Arch Gen Psychiatry. 2002;59(5):475-476. doi:

This book leads the reader into the current diverse universe of "parentage," a broader term that includes parenthood, which means the position, function, or standing of a parent. According to Webster's Dictionary, in the term parentage, with its additional meanings of descent from parents or ancestors by birth, family and lineage, or a derivation from a source, we have a closer approximation of what this book is about.
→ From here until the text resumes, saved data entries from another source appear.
DFT results

We ran PBE+D4 on the (11-20) facet of wurtzite zinc sulfide (film thickness 3.8 Å) (remark: doubtful: it includes the strain energy of another functional's geometry) and found that its specific surface energy is 0.53 J m-2. We ran DFT-LDA on AlB$_3$GaN$_2$P$_3$ [Cm, No. 8] and found that its calculated VBM–CBM gap is 0.00 eV. We ran GGA-PBEsol on the (10-10) facet of hexagonal cadmium telluride (film thickness 11.9 Å) and found that its ionization potential is 5.28 eV. When CdTe (F-43m) is measured, the ionisation energy is 5.8 eV. When Sn4S7Se [Pm] is calculated with PBE+D3(BJ), the a-axis lattice constant is 5.838 angstrom, the lattice constant b is 7.377 angstrom, the lattice constant c is 6.387 angstrom and the cell angle beta (conventional cell) is 90.01 deg. We ran HSE on the (100) facet of Ge$_3$Si$_2$Sn [I-4m2, No. 119] (film thickness: 4.0 Å, termination: H) and found that its calculated min. direct gap is 2.198 eV. When a lithium substitutional on manganese (LiMn) in manganese telluride (MnTe) [P-3m1, No. 164] (1-in-18 replacement) is calculated with GGA-PBEsol, the density of states within about 0.4 eV of the Fermi energy is 0.432 states/eV per atom, the spin polarisation near the Fermi level is 0.33 %, the net spin magnetisation per cell is 4.705 Bohr magnetons and the largest on-site spin moment is 3.854 Bohr magnetons. We ran DFT-LDA on Ir$_3$Ni [Pm-3m, No. 221] and found that its enthalpy of formation is 0.11 eV/atom. We ran PET-OMAD-S (machine-learned potential) on A15 Nb$_3$Pt [Pm-3n, No. 223] and found that its K$_0$ is 198 GPa. When MgZn3O4 [P-43m] is calculated with PBEsol+D3(BJ), the volume is 11.6 A^3/atom. We ran GGA-PBEsol on N substituting for O (site 2 of 8) in Mg3Zn5O8 [Pm] (1 in 16) and found that its a-axis lattice constant is 7.618 angstrom, its lattice constant b is 3.254 angstrom, its lattice constant c is 7.673 angstrom, its avg. dopant–NN distance (4 neighbors) is 1.944 angstrom and its change in cell volume per atom is -0.085 %. We ran GGA-PBEsol on In5As3Sb2 [I-4m2] and found that its lowest zone-center optical phonon frequency (negative if imaginary) is 16.20 cm⁻¹. When neutral interstitial lithium ($\mathrm{Li_{i}}$) in AlB$_7$N$_8$ [Cm, No. 8] (supercell of 48 atoms) is calculated with GGA-PBE, the maximum host-atom displacement Δr$_{max}$ is 0.173 angstrom.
Calculated properties

With r2SCAN+rVV10, we obtain for the reaction O-H* + Mo(PhEt)2 → O-Mo(PhEt)(PhEt·H)* (Mo(PhEt)2 = bis(ethylbenzene)molybdenum) at a full inhibitor layer of aniline (bound by aniline + OH* → C6H6N* + H2O; 4.5 per nm²) on a-Al2O3 (7.2 OH/nm²) (1.11 nm² cell) (remark: not checked against measurements; a structure isn't fully relaxed; a surface atom is drawn up, over an unknown barrier; from a constrained structure, not a true saddle; one patch of a glass that a learned potential made; the slab has a lower form) a ΔETS (vs. separated reactants) of 8.81 eV and a shift of the transition-state energy by the inhibitor, inhibited less uninhibited surface, each at its best site of 8.54 eV.
With r2SCAN+rVV10, we obtain for the reaction Mo(cht)(CO)3 → C10H7MoO3* + H* (by C-H scission; Mo(cht)(CO)3 = tricarbonyl(cycloheptatriene)molybdenum) at a full inhibitor layer of acetylacetone (enol) (bound by Hacac → C5H7O2* + ½ H2; 2.7 per nm²) on bare tungsten(110) (1.48 nm² cell) (remark: not checked against measurements) a ΔETS (vs. separated reactants) of 2.28 eV, a reaction barrier from the adsorbed state of 2.94 eV and a shift of the transition-state energy by the inhibitor, inhibited less uninhibited surface, each at its best site of 8.40 eV.
Calculations on the reaction [C2H3O2]* + Mo(NtBu)2(NMe2)2 → NMe2* + [C2H3O2]Mo(NtBu)2(NMe2) (Mo(NtBu)2(NMe2)2 = bis(tert-butylimido)bis(dimethylamido)molybdenum) at a full inhibitor layer of acetic acid (bound by AcOH + NH2* → C2H3O2* + NH3; 4.3 per nm²) on amorphous Si3N4 with 4.3 NH2 and 4.3 NH per nm² (1.16 nm² cell) with ωB97M-V//r2SCAN+rVV10 (remark: not checked against measurements; an unconfirmed saddle; its edge-sharing tetrahedra may be unusually reactive; one patch of a glass that a learned potential made; other bonds change too; the slab has a lower form) yield a ΔETS (vs. separated reactants) of 1.16 eV.
With ωB97M-V//r2SCAN+rVV10, we obtain for the reaction O-H* + Hf(NEtMe)4 → O-Hf(NEtMe)3* + HNEtMe (Hf(NEtMe)4 = tetrakis(ethylmethylamido)hafnium) at a full inhibitor layer of (dimethylamino)trimethylsilane (bound by SiMe3(NMe2) + H* → SiC3H9* + C2H7N; 2.8 per nm²) on amorphous SiO2 with 4.1 OH per nm² (1.45 nm² cell) (remark: not checked against measurements; an unconfirmed saddle; one patch of a glass that a learned potential made; the slab has a lower form) a ΔETS (vs. separated reactants) of 0.70 eV and a reaction barrier from the adsorbed state of 1.60 eV.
Calculated properties

[DD-RSH-CAM with spin-orbit coupling] HfBaN2 (P4/nmm, #129): calculated bandgap = 2.55 eV [experimental value: band gap = 2.17 eV (polycrystal, optical absorption edge)]
[r²SCAN] LiCuO (I4/mmm): calculated bandgap = 1.49 eV
[HSE] CrBiO4 (I41/amd, #141): calculated bandgap = 1.40 eV
[r²SCAN0] PtBa4O6 (R-3c, #167): calculated bandgap = 4.37 eV
[r²SCAN] Ag3PSe4 (Pmn21, #31): calculated bandgap = 0.83 eV
[HSE] ordered CdSiAs0.5P1.5 (C2, #5): calculated bandgap = 1.91 eV
[HSE06 with spin-orbit coupling] LiGeF3 (R3m, #160): calculated bandgap = 5.91 eV
[r²SCAN] Gd3Si2O8Br (Ima2): calculated bandgap = 3.75 eV
[HSE] MgSb2Te4 (R-3m, #166): calculated bandgap = 0.57 eV
[r²SCAN] TbVO4 (I41/amd) (remark: 4f levels left out): calculated bandgap = 3.35 eV
[r²SCAN] CuGaSeS (Cc): calculated bandgap = 0.90 eV [experimental value: CuGaSeS (I-42d): band gap = 2.08 eV (experimental value quoted from Samanta)]
[HSE] GaSr3N3 (P63/m, #176): calculated bandgap = 1.45 eV
[r²SCAN] Mg2Pd3Au (Cmmm): calculated bandgap = 0.00 eV
[an optimally tuned hybrid with spin-orbit coupling] InZn2AgSe4 (I-42m, #121): calculated bandgap = 1.78 eV
[DD-RSH-CAM with spin-orbit coupling] Zn2HgTe3 (Cc, #9): calculated bandgap = 1.41 eV
[HSE] LuGeO3Cl (C2/m, #12): calculated bandgap = 5.86 eV
[DD-r²SCANH with spin-orbit coupling] Ga2GeTe (I-42d): calculated bandgap = 0.91 eV
[r²SCAN+rVV10] MgBa2S3 (Pnma, #62): calculated bandgap = 2.64 eV
[G0W0 with spin-orbit coupling] Ba2LaTaO6 (C2/m): calculated bandgap = 5.54 eV
[an optimally tuned hybrid with spin-orbit coupling] ordered CdTe0.25S0.75 (P-43m, #215): calculated bandgap = 2.04 eV
[HSE] MoBi2O6 (Cmce, #64): calculated bandgap = 0.98 eV [experimental value: MoBi2O6 (Pca21): optical gap = 2.66 eV (powder, diffuse reflectance Tauc plot)]
[r²SCAN+rVV10] MgLi2F4 (Pbam, #55): calculated bandgap = 8.73 eV
[G0W0 with spin-orbit coupling] Be3ZnSe4 (P-43m, #215): calculated bandgap = 4.08 eV
[HSE06+D3] MoYO3 (Pnma, #62): calculated bandgap = 2.57 eV
[r²SCAN] KIO3 (R3c): calculated bandgap = 3.34 eV [experimental value: KIO3 (P1): optical gap = 4.02 eV (single crystal, 298 K, optical absorption edge)]
[DD-r²SCANH with spin-orbit coupling] InMg2SbN4 (Pmn21, #31): calculated bandgap = 2.71 eV
[HSE] ordered Cd0.5Zn0.5SiP2 (I-42m, #121): calculated bandgap = 1.37 eV
[DD-RSH-CAM with spin-orbit coupling] Zr3Ca2O8 (C2/m, #12): calculated bandgap = 7.02 eV
[HSE] LuAgTe2 (P3m1): calculated bandgap = 1.82 eV
[HSE] Cu2CeTl2S4 (C2/m, #12): calculated bandgap = 1.50 eV
[HSE] TmNaRb2Cl6 (Fm-3m, #225) (remark: 4f levels left out): calculated bandgap = 6.56 eV
[r²SCAN] Bi4ZnLa2 (P-4m2, #115): calculated bandgap = 0.00 eV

According to LDA, a Sb_S^× center in Ba4 S2 Sb1 (No. 11) (28-atom cell, μi = μi(pure element)) (remark: doubtful: it includes the strain energy of another functional's geometry) has a formation energy of 1.74 eV.
According to OFR2, a neutral Se-on-Ta antisite (next to 6 Se) in TaWSe3Te (P3m1) (36-atom cell, from the pure elements) (remark: doubtful: it includes the strain energy of another functional's geometry) has a formation energy of 3.37 eV.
Computed values

Sn₃HfO₈ [Cmmm], (001) in-plane biaxial strain of -1.5%
functional: DFT (PBE)
mean atomic volume: 12.4 Å^3/atom

SbAgSn₂Al₂ [P6̄m2]
functional: DFT (PBEsol)
theoretical band gap: 0.00 eV

Ru₂Mn₂O₇ [Fd3̄m]
functional: PBE+U
E_form: -1.65 eV atom⁻¹

IrCaSi₃ [I4mm]
functional: DFT (LDA)
remark: doubtful: it includes the strain energy of another functional's geometry
E_form: -0.68 eV atom⁻¹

Simulation summary

Compound & System & Functional & Remark & Result \\
\hline
Ta at the Σ19 (116)[1-10] symmetric tilt grain boundary in bcc Mo & one impurity atom per 0.61 nm² & GGA-PBEsol & the same calculation in r2SCAN missed its lab check & solute segregation energy to the lowest-energy site from a substitutional site in bulk Mo (negative if bound) -0.25 eV \\
Ti at the coincidence-site interface joining Mo(001) to TiN(001) & one impurity atom per 0.79 nm², near-coincidence match of 8:9 surface cells, in-plane rotation 45°, misfit accommodated by straining TiN -0.7% and -0.7% & RPBE & not checked against measurements; an idealized interface, with no sites tried inside the TiN & solute segregation energy to the lowest-energy site from a substitutional site in bulk Mo (negative if bound) -0.26 eV \\
Mo(110)/bcc-Ta(110) (coincidence interface, interfacial solute: W) & substituting on the most open Mo site, one solute atom per 0.63 nm², matched at 9:8 surface cells, rotated by 19.5°, Ta strained by 1.1% and 1.1% & r²SCAN & not checked against measurements; an idealized interface, with no sites tried inside the Ta; an atom of the conductor has entered the other material & impurity segregation energy with respect to the substitutional position in bulk Mo (negative = attractive) 0.23 eV \\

| Crystal | Symmetry | Case | experiment | Functional | Remark | Result |
|---|---|---|---|---|---|---|
| monoclinic NbW2MoS5Te3 | Pm | - | - | r²SCAN | - | DOS near E_F (about ±0.4 eV) 0.314 states/eV per atom |
| monoclinic PtPdTe4 | P21/c | ε_[001] = +2.4%, uniaxial | - | LDA | - | strain energy per atom 3.388 meV per atom; uniaxial stress (+ tensile, − compressive) 1.800 GPa |
| rhombohedral Y2ScGaN4 | R-3m | - | - | PET-OMAD-S (machine-learned potential) | without LO-TO splitting | ω_max(Γ) 613 cm-1 |
| rock-salt RbF | Fm-3m | -2% (110) biaxial strain | - | GGA-PBEsol | doubtful | directional harmonic mean hole mass ⟨1/m_h*⟩⁻¹ 2.849 mₑ |
| wurtzite SiC | - | - | volume = 10.34 Å³/atom (diffraction) | revPBE | - | average volume per atom 10.6 A^3/atom |
| L12 Fe3Au | - | - | - | GGA-PBEsol | - | minimum optical phonon frequency ω_min at the Γ point (imaginary modes negative) 138.5 cm-1 |
| In2GaSe3 | - | nanosheet, +1% uniaxial strain along the shortest lattice vector | - | GGA-PBEsol | - | directional harmonic mean hole mass ⟨1/m_h*⟩⁻¹ 3.086 mₑ; strain energy per atom 0.527 meV per atom; 2D uniaxial stress σ (positive in tension) 0.543 N/m |
| ZnO | - | - | shear modulus = 45.6 GPa (polycrystal, 298 K), Young's modulus = 129 GPa (approximate, value used for microwire), C11 = 209 GPa (bulk), C12 = 121.1 GPa (single crystal), C13 = 105.1 GPa (zincite, single crystal, 298 K) | revPBE+D3(BJ) | - | isotropic shear modulus μ (Hill approximation) 36.44 GPa; VRH-averaged elastic modulus E 100.1 GPa; elastic stiffness c11 183.7 GPa; elastic stiffness c12 113.9 GPa; elastic stiffness c13 98.44 GPa |
| trigonal Se | P3221 | - | a = 4.36, c = 4.96 Å (γ), density = 4.8 g/cm³ (hexagonal-rhombohedral, gray) | PBE+D3(BJ) | - | cell parameter a 4.061 Å; lattice constant c 5.133 Å; crystal density 5.367 g/cm3; mean distance to the closest neighbouring atom 2.444 Å; shortest Se nearest-neighbour distance 2.444 Å; longest Se–X distance (X = first-shell neighbor) 2.444 Å |
| PtSSe | - | nanosheet | - | r²SCAN | - | computed electronic band gap 1.74 eV |
| hexagonal ordered CdSe0.5S0.5 | P63mc | - | - | GGA-PBEsol | - | crystal density 5.265 g/cm3; mean distance to the closest neighbouring atom 2.554 Å; cell parameter a 4.215 Å; lattice constant c 13.77 Å; mean bond length between the Cd site and its 4 nearest neighbours 2.582 Å |
| tetragonal MgAl4 | I4/mmm | - | - | MACE-MPA-0 (machine-learned potential) | - | average volume per atom 17.5 A^3/atom |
Simulation summary

Calculations on an O atom (neighbours Zn at 2.09 Å (which has 4 O), In at 2.28 Å (6 O), In at 2.30 Å (6 O), In at 2.40 Å (5 O), In at 2.46 Å (5 O); H at 2.10 Å; 2.1 Å from the defect) with the most spin in its sphere at interstitial H (charge 0; as H on metal; nearest metals Zn at 1.8 Å, In at 2.2 Å, In at 3.0 Å, Zn at 3.1 Å and Zn at 3.3 Å) in low-density non-crystalline InGaZnO₄ (mass density 5.53 g/cm³) with LAK on r²SCAN geometries (remark: a learned potential made the glass; the structure isn't a minimum in HSE06; this form is never the stable one in HSE06) yield an isotropic hyperfine interaction constant of the ¹⁷O nucleus of -87.0 MHz, a smallest-magnitude principal value of the ¹⁷O hyperfine tensor of -39.0 MHz, an intermediate-magnitude ¹⁷O A-tensor principal component of -40.0 MHz and a ¹⁷O hyperfine principal value (largest in magnitude) of -181 MHz.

Calculated properties

Q: What does HSE06 ΔSCF on r2SCAN+rVV10 geometries give for a surface C atom (bonded to 3 H, and to C of the adsorbate; 0.5 Å above the adsorbate-free surface's top heavy atom) beside reacted CO (turned into C2H3O (with CH3 from the slab, on Si)) on α-cristobalite SiO2(101) slab with 4.9 Si-bound CH3 per nm² of surface (adsorption density 0.61 nm⁻²) (remark: its lab check passed, but had no case like this; other products may be lower)?
A: The C 1s core ionization energy (relative to the vacuum level of the surface with no adsorbate, calibrated using one experimental peak) is 289.95 eV.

Computed values

* Sb (#194): PBEsol (remark: without LO-TO splitting) highest zone-center phonon frequency 78 cm-1; vs experiment: Sb (R-3m): highest zone-centre phonon = 150 cm⁻¹ (at room temperature, by Raman spectroscopy, on crystalline antimony of 99.999% purity)
* L10 FePd, at 10 GPa: MEAM (force field) (remark: without LO-TO splitting) highest zone-center phonon frequency 193 cm-1
* TaWMoP3 (P-6): PET-OMAD-S (machine-learned potential) (remark: without LO-TO splitting) highest zone-center phonon frequency 403 cm-1
* dhcp Co: EAM (force field) (remark: without LO-TO splitting) highest zone-center phonon frequency 318 cm-1
* ordered Ga0.2Al0.8As (#44): PET-MAD-S 1.6+D3(BJ) (machine-learned potential) (remark: without LO-TO splitting) highest zone-center phonon frequency 377 cm-1
* TiBiAl2O6 (#123): MACE-MPA-0 (machine-learned potential) (remark: without LO-TO splitting) highest zone-center phonon frequency 854 cm-1
* HfO2 (P42/nmc), at 12 GPa: PBEsol (remark: without LO-TO splitting) highest zone-center phonon frequency 714 cm-1; vs experiment: HfO2 (P21/c) at ambient pressure: highest zone-centre phonon = 773 cm⁻¹ (Raman scattering)
* PtNiSi (#216), at 5 GPa: MACE-MPA-0 (machine-learned potential) (remark: without LO-TO splitting) highest zone-center phonon frequency 263 cm-1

First-principles data

According to PBEsol+DMFT at 600 K with U = 3.5 eV, LiV2O4 in Fd-3m (u: 3.5, double counting: following, kelvin: 600) has a magnetic-ion contribution to the states at the poorer edge of the DMFT gap (0 if there is no gap or a wide band sets it) of 0.0 %.

At the r2SCAN meta-GGA level, Hf₄N₃ in R-3m shows a crystallographic density Dx of 13.55 g/cm^3, a cohesive energy per atom of 7.38 eV atom⁻¹ and a density of states at the Fermi level of 0.29 per eV per atom.

According to r2SCAN meta-GGA, Ga₂Co₁₅Ce₂ in R-3m has a magnetization M of 1.16 μ_B/atom.

According to DFT (PBE), NdLiSb₂ in P4/nmm has a volume per atom of 25.7 A^3/atom.

At the PBEsol+DMFT at 600 K with a fixed double counting level, ZnRh₂Co in Fm-3m (double counting: fixed, kelvin: 600) shows a magnetic-ion contribution to the states at the poorer edge of the DMFT gap (0 if there is no gap or a wide band sets it) of 0.0 % and a mean long-time local moment on cobalt in dynamical mean-field theory of 1.9 μ_B.

As measured, PdK2P2 (Cmcm) has a density of 3.142 g/cm³ (K2PdAs2 type, X-ray). At the r2SCAN meta-GGA level, PdK₂P₂ in Cmcm shows a crystallographic density Dx of 3.33 g/cm^3, a signed distance to the hull of all other phases (positive above) of 207 meV atom⁻¹, a cohesive energy per atom of 2.95 eV atom⁻¹ and a density of states at the Fermi level of 0.53 per eV per atom.

At the r2SCAN meta-GGA level, CsCo2F7 in Pbam shows a magnetization M of 0.00 μ_B/atom.

At the r2SCAN meta-GGA level, MnZnKF₆ in Fddd shows a crystallographic density Dx of 3.65 g/cm^3, a signed distance to the hull of all other phases (positive above) of 52 meV atom⁻¹, a cohesive energy per atom of 4.02 eV atom⁻¹ and a density of states at the Fermi level of 0.06 per eV per atom.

The authors delineate 2 highways to parentage: the adoption highway and the assisted reproductive technology (ART) highway, both fraught with a myriad of pitfalls that are presented in an informative, well-organized, and clear style. The need for practical psychosocial intervention in each instance is well justified. Those who can't have a baby can choose and anticipate the advantages and disadvantages of each option. The cluster around complex adoption, a euphemism for adoption and its complications, includes adoption of children following foster placement, the impact of delayed adoption, international adoption, skipped-generation kinship (ie, grandparents as adoptive parents), and open adoption. The second highway is also fraught with problems, and here we learn about the frantic search for a baby, during which prospective parents submit themselves to a variety of methodologies schematized in a table outlining the donors (providers of ovum or sperm) the gestational or surrogate mother, the locus of fertilization, and the intentional, or psychological parents. They, in turn, can be of different genders or the same gender; 1 parent or 2 parents. In the face of this variety of combinations and permutations, the idea of human cloning seems to be, at least conceptually, a simple solution.